Tyrone, meanwhile, gloved Kerry, with a miraculous performance from David Clifford keeping Kerry in it. Finals are unsentimental affairs. It is kill or be killed. It is culture v culture. And when one team’s philosophy is not based on the principles of logic and merit, defeat is inevitable. The back-to-the-drawing-board bullshit does not cut it.
Good culture is the backdrop for the decisive contributions that are required to win an All-Ireland. I think of the Meath team of Colm O’Rourke, all loyalty and stubbornness and refusal to accept defeat, winning All-Irelands against better teams on paper.
Or the 2008 Tyrone team. Or Down of 1991. Or us in 1993. Or the Dubs from 2011 onwards. Mayo’s manager will say, “We lost by a point” or “we missed a penalty” or “we couldn’t repeat our semi-final performance” but this is just bullshit.

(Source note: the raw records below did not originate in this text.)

O -5.827 3.948 -5.296
O -11.295 3.973 -5.261
O -3.177 5.486 -5.344
O -5.875 7.039 -5.256
O -11.252 7.057 -5.296
O -13.869 8.405 -5.25
O -8.613 8.637 -5.345
O -5.807 0.782 -5.247
O -0.729 0.79 -5.214
O -8.436 2.618 -5.248
Au -5.849 3.932 -3.256
Ag -8.595 5.494 -3.253
Au -11.271 7.07 -3.259
Au -5.828 0.781 -3.223
Au -0.532 0.793 -3.234
Ag -8.592 2.38 -3.241
Ag -3.173 2.365 -3.24
Au -11.291 3.951 -3.239
Ag -3.172 5.511 -3.246
Au -5.867 7.06 -3.233
Ag -14.003 8.618 -3.242
Ag -8.584 8.648 -3.245
O -11.285 0.788 -1.168
O -5.866 0.784 -1.16
O -11.294 3.932 -1.179
O -5.871 3.925 -1.183
O -11.294 7.079 -1.189
O -5.87 7.076 -1.172
O -8.616 2.347 -1.133
O -3.189 2.358 -1.119
O -8.617 5.498 -1.134
O -3.194 5.508 -1.128
O -8.613 8.649 -1.124
O -14.039 8.659 -1.137
In -6.794 2.356 -0.028
In -1.366 2.359 -0.019
In -12.217 5.505 -0.04
In -6.792 5.504 -0.038
In -6.789 8.65 -0.025
In -12.218 8.653 -0.03

One Au vacancy (Ag12Au11Ga12In12O48, charge -1), loosely relaxed in r2SCAN:
95
Lattice="-10.8463 0 -0.0099 -5.4231 9.434 -0.0049 -0.0006 0 -12.5128" pbc="T T T"
In -9.487 0.786 -12.506
In -9.475 3.923 -12.494
In -4.062 3.931 -12.5
In -14.899 7.083 -12.499
In -9.484 7.074 -12.505
O -7.69 0.787 -11.397
O -2.272 0.786 -11.41
O -13.083 3.943 -11.405
O -7.644 3.902 -11.416
O -13.068 7.104 -11.419
O -7.661 7.064 -11.399
O -10.42 2.357 -11.345
O -4.973 2.378 -11.343
O -10.402 5.494 -11.346
O -4.98 5.513 -11.341
O -10.395 8.628 -11.348
O -4.997 8.651 -11.339
Ag -7.693 0.789 -9.313
Ag -2.29 0.785 -9.296
Au -10.425 2.356 -9.29
Au -4.966 2.391 -9.301
Ag -13.094 3.939 -9.303
Ag -7.656 3.901 -9.302
Au -10.406 5.492 -9.292
Au -4.98 5.517 -9.286
Ag -13.077 7.103 -9.306
Ag -7.673 7.062 -9.297
Au -10.388 8.621 -9.305
Au -5.003 8.651 -9.284
O -4.958 2.408 -7.259
O -10.381 8.596 -7.262
O -7.721 0.787 -7.219
O -2.264 0.785 -7.174
O -10.422 2.357 -7.236
O -13.08 3.939 -7.191
O -7.654 3.908 -7.18
O -10.404 5.484 -7.238
O -4.98 5.518 -7.232
O -13.077 7.096 -7.183
O -7.659 7.06 -7.184
O -5.003 8.646 -7.231
Ga -9.476 0.785 -6.262
Ga -1.389 2.355 -6.261
Ga -9.457 3.917 -6.256
Ga -4.042 3.932 -6.257
Ga -12.218 5.512 -6.271
Ga -6.792 5.488 -6.266
Ga -14.883 7.086 -6.26
Ga -9.465 7.067 -6.262
Ga -6.815 8.644 -6.266
Ga -4.093 0.782 -6.222
Ga -6.772 2.308 -6.242
Ga -12.2 8.696 -6.247
O -5.858 0.783 -5.382
O -11.29 0.782 -5.292
O -8.608 2.348 -5.333
O -3.177 2.367 -5.329
O -11.278 3.927 -5.288
O -5.849 3.938 -5.282
O -8.597 5.494 -5.34
O -3.177 5.51 -5.336
O -11.271 7.062 -5.289
O -5.861 7.076 -5.281
O -8.602 8.632 -5.329
O -14.035 8.653 -5.337
Au -11.296 0.786 -3.234
Ag -8.629 2.373 -3.23
Ag -3.157 2.388 -3.226
Au -11.281 3.93 -3.231
Au -5.854 3.926 -3.236
Ag -8.591 5.498 -3.224
Ag -3.17 5.511 -3.219
Au -11.274 7.082 -3.243
Au -5.864 7.078 -3.225
Ag -14.058 8.63 -3.233
Ag -8.582 8.618 -3.23
O -11.292 0.785 -1.177
O -11.284 3.929 -1.172
O -5.857 3.947 -1.191
O -11.278 7.057 -1.197
O -5.863 7.076 -1.167
O -5.856 0.784 -1.145
O -8.627 2.359 -1.139
O -3.171 2.376 -1.134
O -8.608 5.497 -1.12
O -3.185 5.507 -1.113
O -14.051 8.645 -1.14
O -8.594 8.628 -1.141
In -6.771 2.326 -0.078
In -12.195 8.677 -0.08
In -4.089 0.785 -0.038
In -1.374 2.357 -0.015
In -12.208 5.514 -0.029
In -6.785 5.493 -0.024
In -6.797 8.649 -0.019

One In vacancy (Ag12Au12Ga12In11O48, charge -3), loosely relaxed in r2SCAN:
95
Lattice="-10.8463 0 -0.0099 -5.4231 9.434 -0.0049 -0.0006 0 -12.5128" pbc="T T T"
In -4.053 0.785 -12.501
In -9.475 3.812 -12.506
In -4.051 3.926 -12.498
In -9.472 7.078 -12.505
In -14.897 7.192 -12.511
O -2.259 0.786 -11.384
O -4.997 2.367 -11.359
O -13.068 3.91 -11.427
O -7.644 3.951 -11.388
O -10.386 5.492 -11.361
O -4.963 5.515 -11.355
O -13.068 7.054 -11.392
O -7.643 7.097 -11.423
O -10.417 8.638 -11.364
O -7.567 0.784 -11.317
O -10.434 2.423 -11.277
O -5.008 8.587 -11.273
Ag -7.684 0.785 -9.304
Ag -2.237 0.792 -9.305
Au -10.433 2.391 -9.297
Au -4.996 2.359 -9.315
Ag -13.092 3.927 -9.333
Ag -7.683 3.919 -9.309
Au -10.405 5.506 -9.316
Au -4.983 5.499 -9.311
Ag -13.102 7.087 -9.313
Ag -7.662 7.082 -9.33
Au -10.413 8.647 -9.321
Au -5.006 8.619 -9.291
O -7.678 0.788 -7.189
O -2.262 0.789 -7.187
O -10.417 2.367 -7.223
O -4.995 2.361 -7.241
O -13.099 3.935 -7.198
O -7.672 3.934 -7.186
O -10.414 5.51 -7.24
O -4.991 5.498 -7.235
O -13.093 7.074 -7.189
O -7.675 7.074 -7.194
O -10.415 8.645 -7.246
O -4.994 8.639 -7.217
Ga -9.485 0.786 -6.262
Ga -4.053 0.787 -6.261
Ga -6.808 2.357 -6.274
Ga -1.382 2.359 -6.27
Ga -9.48 3.93 -6.259
Ga -4.053 3.931 -6.256
Ga -12.228 5.505 -6.274
Ga -6.805 5.504 -6.27
Ga -14.898 7.077 -6.262
Ga -9.472 7.075 -6.26
Ga -12.228 8.65 -6.279
Ga -6.804 8.649 -6.275
O -14.028 8.649 -5.35
O -5.86 0.786 -5.303
O -0.453 0.786 -5.31
O -8.608 2.356 -5.348
O -3.187 2.361 -5.34
O -11.295 3.943 -5.301
O -5.863 3.928 -5.29
O -8.609 5.501 -5.337
O -3.187 5.506 -5.332
O -11.284 7.08 -5.295
O -5.871 7.065 -5.296
O -8.608 8.645 -5.343
Au -5.842 0.785 -3.233
Au -0.492 0.785 -3.239
Ag -8.601 2.37 -3.238
Ag -3.155 2.36 -3.199
Au -11.298 3.942 -3.234
Au -5.857 3.916 -3.214
Ag -8.603 5.478 -3.2
Ag -3.179 5.528 -3.194
Au -11.274 7.089 -3.218
Au -5.868 7.061 -3.229
Ag -14.017 8.633 -3.242
Ag -8.573 8.649 -3.204
O -0.513 0.786 -1.262
O -5.828 0.783 -1.197
O -8.562 2.437 -1.228
O -5.857 3.902 -1.169
O -11.298 3.956 -1.199
O -5.874 7.046 -1.195
O -11.278 7.099 -1.173
O -13.983 8.564 -1.233
O -3.15 2.361 -1.102
O -8.622 5.486 -1.105
O -3.2 5.516 -1.1
O -8.571 8.642 -1.108
In -12.1 2.296 -0.028
In -6.898 2.293 -0.028
In -12.207 5.509 -0.033
In -6.783 5.495 -0.029
In -12.319 8.708 -0.031
In -6.675 8.709 -0.024

One In vacancy (Ag12Au12Ga12In11O48, charge -2, atomic moments summing to 1 μB), loosely relaxed in r2SCAN:
95
Lattice="-10.8463 0 -0.0099 -5.4231 9.434 -0.0049 -0.0006 0 -12.5128" pbc="T T T"
In -4.051 0.786 -12.504
In -9.475 3.813 -12.502
In -4.047 3.925 -12.499
In -9.468 7.076 -12.505
In -14.901 7.19 -12.505
O -2.257 0.785 -11.38
O -4.998 2.364 -11.358
O -13.065 3.908 -11.424
O -7.64 3.947 -11.39
O -10.383 5.493 -11.357
O -4.957 5.515 -11.353
O -13.065 7.061 -11.395
O -7.64 7.099 -11.423
O -10.418 8.637 -11.362
O -7.58 0.786 -11.313
O -10.426 2.418 -11.274
O -4.999 8.595 -11.273
Ag -7.646 0.795 -9.309
Ag -2.243 0.789 -9.306
Au -10.42 2.391 -9.296
Au -5 2.362 -9.317
Ag -13.093 3.928 -9.331
Ag -7.675 3.932 -9.31
Au -10.409 5.501 -9.315
Au -4.98 5.507 -9.31
Ag -13.111 7.093 -9.313
Ag -7.66 7.086 -9.33
Au -10.423 8.634 -9.322
Au -5.006 8.628 -9.292
O -10.422 8.64 -7.25
O -7.683 0.785 -7.198
O -2.265 0.787 -7.193
O -10.417 2.368 -7.224
O -4.999 2.359 -7.244
O -13.101 3.934 -7.198
O -7.677 3.932 -7.188
O -10.419 5.508 -7.242
O -4.993 5.499 -7.236
O -13.099 7.076 -7.189
O -7.678 7.074 -7.196
O -4.993 8.641 -7.218
Ga -9.49 0.786 -6.262
Ga -4.057 0.785 -6.263
Ga -6.809 2.359 -6.274
Ga -1.386 2.358 -6.269
Ga -9.483 3.931 -6.26
Ga -4.057 3.931 -6.256
Ga -12.233 5.506 -6.274
Ga -6.808 5.505 -6.271
Ga -14.904 7.077 -6.262
Ga -9.474 7.075 -6.261
Ga -12.23 8.648 -6.279
Ga -6.808 8.648 -6.276
O -5.868 0.783 -5.305
O -0.455 0.787 -5.308
O -8.61 2.356 -5.342
O -3.191 2.36 -5.34
O -11.297 3.944 -5.295
O -5.867 3.929 -5.289
O -8.613 5.502 -5.334
O -3.189 5.508 -5.327
O -11.289 7.08 -5.289
O -5.872 7.068 -5.295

Tyrone, a team picked on merit, with a culture of heads down, no commercial distractions and playing for the people of Tyrone, easily won. Two expertly-taken goals will be the headline, but the truth is that their culture is a world away from their opposition’s.
There were any number of moments where we turned to each other and said, “Well that’s the end of that”, but the truth is that this contest was over before it began.
Tyrone came in at half-time two up, after O’Hora had surged forward defiantly to win a 20-metre free that Ryan O’Donoghue easily converted. But the wheels of this sentimental, public-relations merry-go-round came off altogether in the second half.
McShane came on and fisted a superb goal from a terrific long diagonal ball. The ‘Son of God’ came on shortly afterwards and played with the precision and expertise one would expect from a Canavan.
The inevitable second Tyrone goal followed, a thrilling long kick-out from Morgan leading to an expertly-taken finish. Calm, precise, serious. Just what you’d expect from a serious team.
Thing is, Tyrone did not expect to be All-Ireland champions at the start of this season. But when they got Mayo in the final, they knew, and we knew, that it was going to happen. In the end, it is a question of culture.
Under this manager, Mayo are time wasters. Soul destroying for good footballers and good clubs. Soul destroying for the people.